If any of these situations sound like yours, bankruptcy can help you regain financial stability..
Bankruptcy Reform and How It Affects Your Eligibility
You may have heard about recent changes in the law that have eliminated eligibility for some people considering Chapter 7 bankruptcy. The Bankruptcy Abuse Prevention and Consumer Protection Act of 2005 now provides that one must pass a bankruptcy means test in order to qualify for Chapter 7 bankruptcy liquidation. Those who cannot must then consider Chapter 13 debt reorganization. The median income level determines whether you must even take the means test. If your income level is below this, then you are Chapter 7-eligible. If you are above, you must apply the means test. The purpose of the means test is to determine whether a bankruptcy candidate has any disposable income with which to pay back all or part of the underlying debt. Other factors that are considered, like household size, age and cost of living expenditures, include:
- Current wages, salary, tips, commissions or bonuses
- Any business income, rents or royalties
- Unemployment or disability
- Retirement funds such as pensions
- Child or spousal support payments
Filing for Bankruptcy Again
If you have filed for bankruptcy in the past, this does not mean you are ineligible now. Unless you had debts discharged under Chapter 7 within the last eight years or filed for Chapter 13 within the last six years, you can still currently seek to file for bankruptcy. However, you are also ineligible if you had a dismissal, due to a violation, failure to appear or request, within the last 180 days from the current filing under either Chapter 7 or 13.

** Problems to solve **
1: According to the bankruptcy text, what determines whether a person must even take the means test?
2: Using the bankruptcy text, explain in one to three sentences why the means test is applied to a bankruptcy candidate.

** Provided data **
Calculated properties

Q: What does PET-OMat-S (machine-learned potential) give for a neutral Co$_{\mathrm{Si}}$ center in CaF2-type CoSi$_{2}$ (24-atom supercell, Co-rich conditions)?
A: The E$_{f}$ is 0.2 eV.

Task: estimate the WC result for C14 TaCo$_{2}$.
Answer: density of states within about 0.4 eV of the Fermi energy 1.391 states/eV per atom

Task: estimate the PBEsol result for the (100) surface of Li3AgCl3Br in I4mm (10.3 Å film) (remark: doubtful: it includes the strain energy of another functional's geometry).
Answer: surface energy σ 0.2 J/m^2

Task: estimate the PBEsol result for a (100)-oriented orthorhombic In$_{4}$GaSb$_{5}$ surface in Imm2 (4.6 Å thin film).
Answer: calculated direct gap E$_{g}$,dir 1.184 eV
In experiments on bulk Ga0.2In0.8Sb (alloy, F-43m), the band gap is 0.23 eV (polycrystal, 300 K, electrical and optical).

Task: estimate the MACE-MPA-0 (machine-learned potential) result for ZrTiN2O in Cc.
Answer: bulk elastic modulus 170 GPa

Task: estimate the MACE-MPA-0+D3(BJ) (machine-learned potential) result for a (001)-oriented monoclinic YNbO$_{4}$ surface in P2$_{1}$ (5.3 Å thin film).
Answer: surface energy σ 2.2 J/m^2

Task: estimate the PBEsol result for orthorhombic MnCoB$_{4}$ in Pmm2.
Answer: lattice parameter a 2.811 Å, b 4.344 Å, unit-cell parameter c 3.749 Å, D$_{calc}$ 5.698 g/cm3, mean nearest-neighbour (NN) spacing 1.878 Å and shortest interatomic distance 1.786 Å

Task: estimate the PBE result for a sheet of WMoO6 in Pmn21 (1 layer) (remark: doubtful).
Answer: VBM depth below vacuum 8.1 eV

Q: What does PBEsol give for a (010)-oriented monoclinic CdZnSe$_{2}$ surface in Cm (4.1 Å thin film)?
A: The mean nearest-neighbour (NN) spacing is 2.422 Å, the film thickness t from the outermost nuclear positions is 2.978 Å and the shortest interatomic distance is 2.365 Å.

Task: estimate the PET-MAD-S 1.6+D3(BJ) (machine-learned potential) result for a neutral S vacancy in HfSSe in P3m1 (under +1% of biaxial strain in the (0001) plane, 27-atom cell, from the pure elements).
Answer: E$_{f}$ 4.0 eV

Q: What does PBE give for a (10$\bar{1}$0)-oriented rhombohedral WTiC$_{2}$ surface in R$\bar{3}$m (3.5 Å thin film)?
A: The mean nearest-neighbour (NN) spacing is 2.050 Å, the film thickness t from the outermost nuclear positions is 2.556 Å and the shortest interatomic distance is 2.008 Å.

Task: estimate the PBE result for a Pb$_{\mathrm{Bi}}$ center in rhombohedral BiRuO$_{3}$ in R3c (1 in every 6 substituted) (remark: doubtful: it includes the strain energy of another functional's geometry).
Answer: substitutional energy -0.5 eV

Task: estimate the PBE+D4 result for a 2D sheet of monoclinic AlBr$_{3}$ in C2/m (thickness 1 layer).
Answer: VBM depth below vacuum 7.0 eV

Task: estimate the SevenNet-l3i5 (machine-learned potential) result for tetragonal CrSi$_{2}$ in I4/mmm.
Answer: atomic volume 12 A^3/atom
In experiments on CrSi2 (P6422), the volume is 12.02 Å³/atom (diffraction).

Q: What does PBEsol give for rhombohedral ScZnInO$_{4}$ in R3m?
A: The lattice parameter a is 3.395 Å, the unit-cell parameter c is 26.38 Å, the D$_{calc}$ is 5.471 g/cm3, the mean nearest-neighbour (NN) spacing is 2.025 Å and the shortest interatomic distance is 1.960 Å.

Task: estimate the PBE0@PBE result for a 2D sheet of rhombohedral InSe in R3m (number of layers: 2).
Answer: calculated direct gap E$_{g}$,dir 2.359 eV
Experimentally, bulk InSe (rhombohedral, R3m) has a smallest direct gap of 1.35 eV.

Q: What does rev-vdW-DF2 give for a 2D sheet of trigonal PbSnSe$_{3}$ in P3m1 (thickness 1 layer)?
A: The density of states within about 0.2 eV of the Fermi energy is 0.354 states/eV per atom.

Q: What does HSE06@PBE give for a 2D sheet of CdI2-type HfS$_{2}$ (number of layers: 5)?
A: The E$_{vac}$ − E$_{CBM}$ is 4.9 eV.

Task: estimate the LDA result for a (001)-oriented orthorhombic BaCO$_{3}$ surface in Pnma (8.9 Å thin film).
Answer: VBM depth below vacuum 4.4 eV

Task: estimate the PBE result for a (100)-oriented tetragonal WGeSi surface in I4mm (9.9 Å thin film).
Answer: surface energy σ 2.2 J/m^2

Task: estimate the LDA result for a neutral N interstitial in Ga2AlN3 in P3m1 (36-atom cell, from the pure elements) (remark: doubtful: it includes the strain energy of another functional's geometry).
Answer: E$_{f}$ 3.0 eV

Q: What does r2SCAN give for a neutral In$_{\mathrm{Ga}}$ center (next to 4 P) in orthorhombic In$_{2}$Ga$_{4}$P$_{3}$Sb$_{3}$ in Pmm2 (24 atoms per supercell)?
A: The density of states within about 0.4 eV of the Fermi energy is 0.024 states/eV per atom.

Q: What does SevenNet-l3i5 (machine-learned potential) give for monoclinic Sb$_{4}$S$_{3}$Te$_{3}$ in C2/m?
A: The atomic volume is 31 A^3/atom.

Task: estimate the PBEsol result for SnCdTe2 in R-3m.
Answer: lattice parameter a 4.365 Å and unit-cell parameter c 21.05 Å

Q: What does PBEsol give for a (0001)-oriented rhombohedral Bi surface (7.7 Å thin film)?
A: The workfunction is 4.2 eV.
In experiments on Bi (R-3m), the work function is 4.4 eV (average over several experimental determinations).

Task: estimate the PBEsol result for monoclinic HfSnS$_{2}$Se$_{2}$ in Cm.
Answer: lattice parameter a 12.82 Å, b 7.473 Å, unit-cell parameter c 7.332 Å and lattice angle β of the conventional cell 123.8 °

Task: estimate the PBEsol result for a (11$\bar{2}$0)-oriented rhombohedral Mg$_{3}$ZnS$_{4}$ surface in R$\bar{3}$m (7.3 Å thin film).
Answer: VBM depth below vacuum 5.3 eV

Q: What does PBE give for a Te$_{\mathrm{Cl}}$ center (next to 4 Br, 2 Cl, 4 Cs and 4 Rb) in orthorhombic Cs$_{2}$Rb$_{2}$Cl$_{3}$Br in Pmm2 (+0.8% equibiaxial strain parallel to (100), a {110} plane of the underlying tetragonal lattice, Te doping level 16.7%) (remark: doubtful)?
A: The maximum local spin moment is 0.658 Bohr magnetons.

Task: estimate the r2SCAN result for Bi substituting for Sn in Si2GeSn in P-4m2 (under +2% of biaxial strain in the (001) plane, 1 in 8) (remark: doubtful: it includes the strain energy of another functional's geometry).
Answer: substitutional energy 1.2 eV

Task: estimate the r2SCAN+D3(BJ) result for α-CaH$_{2}$.
Answer: calculated direct gap E$_{g}$,dir 4.258 eV

Q: What does PBE give for tetragonal HgCdTe$_{2}$ in P$\bar{4}$m2?
A: The lattice parameter a is 4.684 Å, the unit-cell parameter c is 6.620 Å, the D$_{calc}$ is 6.496 g/cm3, the mean nearest-neighbour (NN) spacing is 2.863 Å and the average nearest-neighbor distance around Cd (CN = 4) is 2.859 Å.

Q: What does HSE06@PBE give for tetragonal HfO$_{2}$?
A: The calculated E$_{g}$ is 6.4 eV.
Measurements on HfO2 (amorphous) find a band gap of 5.7 eV (electron energy loss spectroscopy).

** Task-by-task outputs **
1: The median income level.

2: The means test is applied to determine whether the candidate has any disposable income with which to pay back all or part of the underlying debt.